Sunday, August 10, 2003

You know the drill

Oh my god
adsf
asdlmx, dS

i WAS GOINg to post something because I'm druink, but the fucking blogger ate it. fuck this thing. look, all these hot girls don't want nothing to do with me;. why? scenester, mods, hipsters, sorority girls, hippie chicks, emo girls, smart girls ,someone seriosuly be my type. no one fucking. no one, i mean, fucking give s a shit sana sdasda and goddamnit i'm drunk and gooddamnit all these girls are either dumb or cazy or taken or all of the abovce opr some of the above and their boyfriends are all fucking dipshists or at least the guy they're sleeping with and seroiusly i'm the fucking most eleigble bachelor you'll meet in this goddamnt town except i'm allnpicky and all these girl who've been interested i've decided weren't hot enough like i've got some fucking room to talk

fuck i can't believe it erased all that shit i'd typed . it had to do with this girl lindsey, who i hear is crazy, and who dated wes, and who went home with some douchebag scenester dumb fuck. meanwhile, little ol dme, with all i have to offer, but none of the looks apparently, went home, glad to have gotten home after that crazy ordeal.

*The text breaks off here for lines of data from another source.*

Calculated properties

According to PBEsol, diffusion of the interstitial H along the Σ3 (112)[1-10] symmetric tilt grain boundary in rock-salt TiN (remark: not checked against measurements) has a point-defect segregation energy from bulk TiN (negative if exothermic) of -2.61 eV.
DFT results

compound & symmetry & system & method & remark & result & measured \\
\hline
ordered In₀.₂Al₀.₈As₀.₈Sb₀.₂ & I4̄m2, No. 119 & at the lattice parameters of GaAl₄As₄Sb & DFT-PBEsol & without LO-TO splitting & highest phonon wavenumber at q = 0 (without LO–TO splitting) 379 cm-1 & - \\
CrRh₂ & Immm, No. 71 & - & DFT-PBEsol & not the ground state; doubtful & shear sound speed (polycrystalline) 3.527 km/s; Debye characteristic temperature from elastic data 500.9 K & - \\
BaO₈Si₂Sr₂Zn & P3̄m1, No. 164 & - & DFT-HSE06 & without LO-TO splitting & highest phonon wavenumber at q = 0 (without LO–TO splitting) 1022 cm-1 & - \\
O₈Pb₆Si & F4̄3m, No. 216 & - & DFT (LDA) & - & polycrystalline Poisson's ratio ν (Hill average) 0.277; longitudinal wave speed cL in a polycrystal 3.023 km/s; shear sound speed (polycrystalline) 1.678 km/s; Debye characteristic temperature from elastic data 208.9 K & - \\
rhombohedral KNbO3 & R3m & -1% biaxial strain in the (0001) plane & DFT-PBEsol & - & static dielectric constant ε0 49.0 & unstrained KNbO3 (perovskite, Amm2): static permittivity 700 (298 K) \\
AuAg & Fd-3m & - & rSCAN & doubtful & DOS near EF (about ±0.2 eV) 0.284 states/eV per atom & - \\
ordered Mg₀.₇₅Cd₀.₂₅O & Cmmm, No. 65 & - & DFT-PBEsol & - & K0 153 GPa & - \\
Br₃Cl₃CsGeSc & P1, No. 1 & - & DFT-HSE06 & - & calculated band gap Eg 4.11 eV & - \\
AlInS₃SeZn & P1, No. 1 & - & DFT-PBEsol & - & static dielectric constant ε0 9.4 & - \\
InGa2N2As & P3m1 & +3.6% biaxial strain in the (10-10) plane & DFT-HSE06 & - & mean atomic volume 16.9 A^3/atom & - \\
AlHfIrRu & F4̄3m, No. 216 & uniaxial [111] strain of +2% & SCAN & - & calculated smallest direct gap 0.217 eV & - \\
Br₅Cs₂MoO & I4mm, No. 107 & - & DD-PBE0 & - & net magnetic moment μ 0.11 μB/atom & - \\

First-principles data

When C16H15N (P21) is calculated with r²SCAN+rVV10, the per-atom electron population of the occupied C(2p) states is 2.8, the normalized first moment of the occupied C 2p projected density of states about the VBM is -5.17 eV, the per-atom electron population of the occupied H(1s) states is 0.7, the normalized first moment of the occupied H 1s projected density of states about the VBM is -6.01 eV, the per-atom electron population of the occupied N(2p) states is 3.5 and the normalized first moment of the occupied N 2p projected density of states about the VBM is -6.17 eV.
We ran DFT (r2SCAN) on Au2ZrSn (No. 123) and found that its per-atom electron population of the occupied Sn(5p) states is 2.9 and its barycentre of the filled part of the Sn 5p band referenced to the Fermi energy is -3.60 eV.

## Er₂RhPt (space group P4/mmm, No. 123)
DFT (r2SCAN) results
E_f: -1.2 eV per atom

## Pb₃Zn₃WSi₂O₁₂F₂ (space group P321, No. 150)
hybrid DFT (HSE06) results
E_f: -2.0 eV per atom

## vanadium(IV) oxyfluoride (space group P3₁21, No. 152)
DFT (PBE) results
E_f: -2.7 eV per atom

## AuCu3-type YSn₃ (space group Pm-3m, No. 221)
DFT (r2SCAN) results
E_f: -0.4 eV per atom
experimental value: formation enthalpy = -209.2 kJ/mol (calorimetry)

## U3Si (space group Pmmn)
DFT (PBE) results
E_f: -0.2 eV per atom
experimental value: U3Si (I4/mcm): formation enthalpy = -22 kcal/mol (298 K)

## Ni5SbO8 (space group Immm)
r²SCAN+U results
E_f: -1.2 eV per atom

## Hf₂V₃Ga (space group P6₃/mmc, No. 194), no spin
DFT (r2SCAN) results
E_f: -0.2 eV per atom

## HfBe2C2 (space group P-3m1)
DFT (r2SCAN) results
E_f: -0.6 eV per atom

## Cs₂AgF₆ (space group I4/mmm, No. 139)
r²SCAN+rVV10 results
E_f: -2.1 eV per atom

## CaMn2N2 (space group Imm2)
DFT (r2SCAN) results
E_f: -0.6 eV per atom

## BiInS3 (space group Pnma)
r²SCAN+rVV10 results
E_f: -0.6 eV per atom

## KNiTl(CN)₂ (space group P4/mmm, No. 123)
DFT (r2SCAN) results
E_f: -0.2 eV per atom

## TcSb₂ (space group Pnnm, No. 58)
r²SCAN+rVV10 results
E_f: -0.1 eV per atom

## TiV₂S₄ (space group C2/m, No. 12)
DFT (PBEsol) results
E_f: -1.2 eV per atom

## FeInS3 (space group Cmcm)
DFT (r2SCAN) results
E_f: -0.6 eV per atom

## Mn5Ga2Sn (space group Imm2)
r²SCAN+rVV10 results
E_f: -0.1 eV per atom

## Cs₄Pb₄Sn₅ (space group I4mm, No. 107)
DFT (PBE) results
E_f: -0.2 eV per atom

## Ca₃Ni₂Rh₇B₆ (space group Cmmm, No. 65), no spin
DFT (r2SCAN) results
E_f: -0.6 eV per atom

## CuMgMn₃Ti₃O₁₂ (space group P1, No. 1)
DFT (r2SCAN) results
E_f: -2.6 eV per atom

## BaHfSiO5 (space group C2/c)
DFT (r2SCAN) results
E_f: -3.4 eV per atom

## Li2Fe3SbO8 (space group Cc)
r²SCAN+U results
E_f: -1.8 eV per atom

## Lu₃CuSiS₇ (space group R3, No. 146)
r²SCANh results
E_f: -1.6 eV per atom

## KCuGa₂Ge₂ (space group R-3m, No. 166)
HSE06+D3 results
E_f: 0.0 eV per atom

## Cs6PI3 (space group R-3c)
r²SCAN+rVV10 results
E_f: -1.2 eV per atom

1. TiPt5P [P4/mmm], +2% biaxial strain in the (001) plane: PBEsol volume per atom 15.2 Å^3/atom
2. Hf6RuTeSe [P-6]: r2SCAN volume per atom 20.1 Å^3/atom
3. Cs3FeO4 [I4/mmm]: LDA (remark: doubtful: it includes the strain energy of another functional's geometry) formation energy from the elements -1.56 eV atom⁻¹
4. BaNiPb2 [Cmcm], +0.5% uniaxial strain along [100]: HSE06 density of states N(E) averaged over approximately EF ± 0.2 eV 0.513 states/eV per atom, E_strained − E_unstrained 0.138 meV atom⁻¹, tension-positive uniaxial stress 0.261 GPa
Computed values

According to r2SCAN, Pa2CuC2 (I4/mmm) has a theoretical density of 11.57 g/cm^3, an E_compound − E_competing phases of 72 meV per atom, a cohesive energy of 6.76 eV/atom and a DOS at the Fermi level of 0.70 per eV per atom. At the r2SCAN level, Ta2PtSn3 (P3m1) shows a theoretical density of 10.36 g/cm^3, an E_compound − E_competing phases of 87 meV per atom, a cohesive energy of 5.43 eV/atom and a DOS at the Fermi level of 0.43 per eV per atom. According to r2SCAN, Mn3Pd (Pm-3n) has a theoretical density of 7.64 g/cm^3, an E_compound − E_competing phases of 25 meV per atom, a cohesive energy of 3.69 eV/atom and a DOS at the Fermi level of 0.44 per eV per atom. According to r2SCAN+rVV10, RbBC8 (P-62m) has a theoretical density of 2.31 g/cm^3, an E_compound − E_competing phases of 23 meV per atom and a cohesive energy of 6.97 eV/atom. At the r2SCAN+rVV10 level, KNaHgSn (P21/m) shows a theoretical density of 4.93 g/cm^3, an E_compound − E_competing phases of 39 meV per atom, a cohesive energy of 1.84 eV/atom and a DOS at the Fermi level of 0.09 per eV per atom. According to r2SCAN, Rb3K(BF4)4 (Pm) has a theoretical density of 3.02 g/cm^3, an E_compound − E_competing phases of 1 meV per atom and a cohesive energy of 5.00 eV/atom. At the r2SCAN level, GeMo2N4 (Pca2_1) (NSP calculation) shows a theoretical density of 6.95 g/cm^3, a cohesive energy of 5.23 eV/atom and a DOS at the Fermi level of 0.308 per eV per atom. At the r2SCAN level, Sc3ZrN (P3m1) shows a theoretical density of 4.14 g/cm^3, an E_compound − E_competing phases of 58 meV per atom, a cohesive energy of 5.34 eV/atom and a DOS at the Fermi level of 0.82 per eV per atom. According to r2SCAN, MgNi3P2 (Amm2) has a theoretical density of 5.49 g/cm^3, an E_compound − E_competing phases of 49 meV per atom, a cohesive energy of 4.30 eV/atom and a DOS at the Fermi level of 0.55 per eV per atom. At the r2SCAN level, VW (Pm-3m) shows a theoretical density of 13.53 g/cm^3, a cohesive energy of 6.40 eV/atom and a DOS at the Fermi level of 0.859 per eV per atom. At the r2SCAN level, Mg2Hf3Ta2N8H2 (P-3m1) shows a theoretical density of 9.90 g/cm^3 and a cohesive energy of 6.19 eV/atom. According to r2SCAN+rVV10, Bi2Cd2Mn3In2Ga2Te8 (Pmm2) has a theoretical density of 5.72 g/cm^3, an E_compound − E_competing phases of 79 meV per atom and a cohesive energy of 2.96 eV/atom.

DFT results

1. OsSiTe in Pmn21: r2SCAN+rVV10 calculated bandgap 0.74 eV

A surface O atom (bonded to Si, and to Hf of the adsorbate; 0.2 Å above the adsorbate-free surface's top heavy atom) beside the adsorbed product of the step O-Hf(MeCp)2(OMe)* + H2S → O-Hf(MeCp)2(SH)* + MeOH (earlier: Hf(MeCp)2Me(OMe) binds at O-H and loses Me as CH4) on OH-terminated α-cristobalite SiO2(101) bearing 4.9 single Si–OH groups per square nanometer (0.61 nm⁻² coverage) was studied in r²SCAN+rVV10 (remark: the product may have lower forms), where its bond length O-Si equals 1.60 Å and its bond length O-Hf (to the adsorbate) equals 1.99 Å.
HSE06+D3(BJ) predicts that Hf1 Te8 Ti1 Zr2 [P2/m, No. 10] (at 8 GPa) has a volume of 23.5 Å³ per atom.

## Pb3SnCs4I12 in I4/m
PET-MAD-S 1.6 (machine-learned potential) results
Voigt–Reuss–Hill shear modulus: 6.78 GPa
VRH Young's modulus: 17.81 GPa
max. Γ phonon freq. (computed cell): 116.2 cm-1
mixing enthalpy with respect to P4/mbm CsSnI3 and P4/mbm CsPbI3: 1.149 meV per atom

## CuCd2ScS4 in I-42m
PET-OMat-S+D3(BJ) (machine-learned potential) results
Voigt–Reuss–Hill shear modulus: 13.05 GPa
VRH Young's modulus: 36.78 GPa
C11: 77.40 GPa
C12: 62.34 GPa
C13: 62.93 GPa
C33: 77.95 GPa

## Al12MoWZr2 in Pmmm
EAM (force field) results
remark: doubtful: it relaxed to a cell whose proportions differ from the given one's by over 8%
Voigt–Reuss–Hill shear modulus: 12.95 GPa
VRH Young's modulus: 36.90 GPa
max. Γ phonon freq. (computed cell): 270.3 cm-1
ν_H: 0.424
v_L (polycrystal): 4.603 km/s
polycrystalline shear wave velocity: 1.668 km/s

## Co3Ti3SiGe2 in P-6
MACE-MPA-0 (machine-learned potential) results
Voigt–Reuss–Hill shear modulus: 71.85 GPa
VRH Young's modulus: 190.3 GPa
max. Γ phonon freq. (computed cell): 408.6 cm-1
mixing enthalpy with respect to P-62m TiCoGe and P-62m TiCoSi: 6.986 meV per atom
ν_H: 0.324
v_L (polycrystal): 6.410 km/s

[PBE0@PBE] ordered In0.5Ga0.5S0.5Se0.5, free-standing 2D crystal, +1% biaxial strain in its plane (remark: doubtful): electron affinity = 3.84 eV
[WC] ZrPtS2Se2, sheet (remark: doubtful): electron affinity = 5.27 eV
[PBE] CaI2, free-standing 2D crystal: electron affinity = 2.89 eV
[r2SCAN] NaInI4, free-standing 2D crystal: electron affinity = 4.70 eV
[PBE] InSbSeTe2, free-standing 2D crystal, +0.5% biaxial strain in its plane (remark: doubtful): electron affinity = 4.81 eV
[HSE06@PBE] O3Br, sheet: electron affinity = 6.83 eV
[LDA+SOC] As2Te3, free-standing 2D crystal, +1.6% biaxial strain in its plane: electron affinity = 4.64 eV
[PBEsol] CdI2, free-standing 2D crystal: electron affinity = 3.85 eV
[BLYP] InCl3, free-standing 2D crystal, on the lattice of InBr3: electron affinity = 5.14 eV
[PBEsol] WSSe, sheet, +1% uniaxial strain along a shortest lattice vector: electron affinity = 3.63 eV
[PBE] SnSb2S2Te2, sheet (remark: doubtful): electron affinity = 4.12 eV
[PBE] GaS, free-standing 2D crystal: electron affinity = 3.82 eV
[PBEsol] Zr2SSe3, sheet: electron affinity = 5.24 eV
[HSE06] GeS, free-standing 2D crystal, on the lattice of GeSe: electron affinity = 3.30 eV
[HSEsol] CrCl3, free-standing 2D crystal, on the lattice of CrBr3: electron affinity = 5.17 eV
[HSEsol] ordered W0.5Mo0.5Se2, free-standing 2D crystal: electron affinity = 3.55 eV
[revPBE] HfSn3S4Se4, free-standing 2D crystal (remark: doubtful): electron affinity = 5.61 eV
[HSE06@PBE] Hf2ZrS2Se4, free-standing 2D crystal, -2% biaxial strain in its plane: electron affinity = 4.75 eV
[PBEsol] CaMg2Br6, free-standing 2D crystal: electron affinity = 2.79 eV
[PBEsol] Sn2GeS6, free-standing 2D crystal: electron affinity = 5.37 eV
[PBEsol+D3(BJ)] Sn2SbPCl2, free-standing 2D crystal (remark: doubtful): electron affinity = 4.41 eV
[HSE06] Hf2TiS3Se3, free-standing 2D crystal: electron affinity = 4.99 eV
[LAK] SbAsN2, free-standing 2D crystal: electron affinity = 2.75 eV
[PBE] ordered Hg0.5Zn0.5Cl2, free-standing 2D crystal, +3% uniaxial strain in its plane, at right angles to a shortest lattice vector: electron affinity = 5.00 eV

see, justin, kevin, and I went to thise party. and it sucked. and kevin left. but me and justin sateyd. and then this girl i've been in love with since freshman year showed up. and i didn't talk to her because there were always choads around her. and i should have. but she didn't want nothign to do with em, like all the other girls want nothign to do with me.

lord, oh lord, i'm drunk. i didn't talk to her, but i did talk to this hot girl, wait i already talked about her. she didn't want nothing to do with me. you know, i've had several moderately attractive girls hit on me recently. what makes me think i'm so great that I fucking wouldn't go for them? that i'd hold out until i got the actualy girl of my dreams. i bet they'd think i was an asshole for saying this. a stupid asshole. yeah, they're right.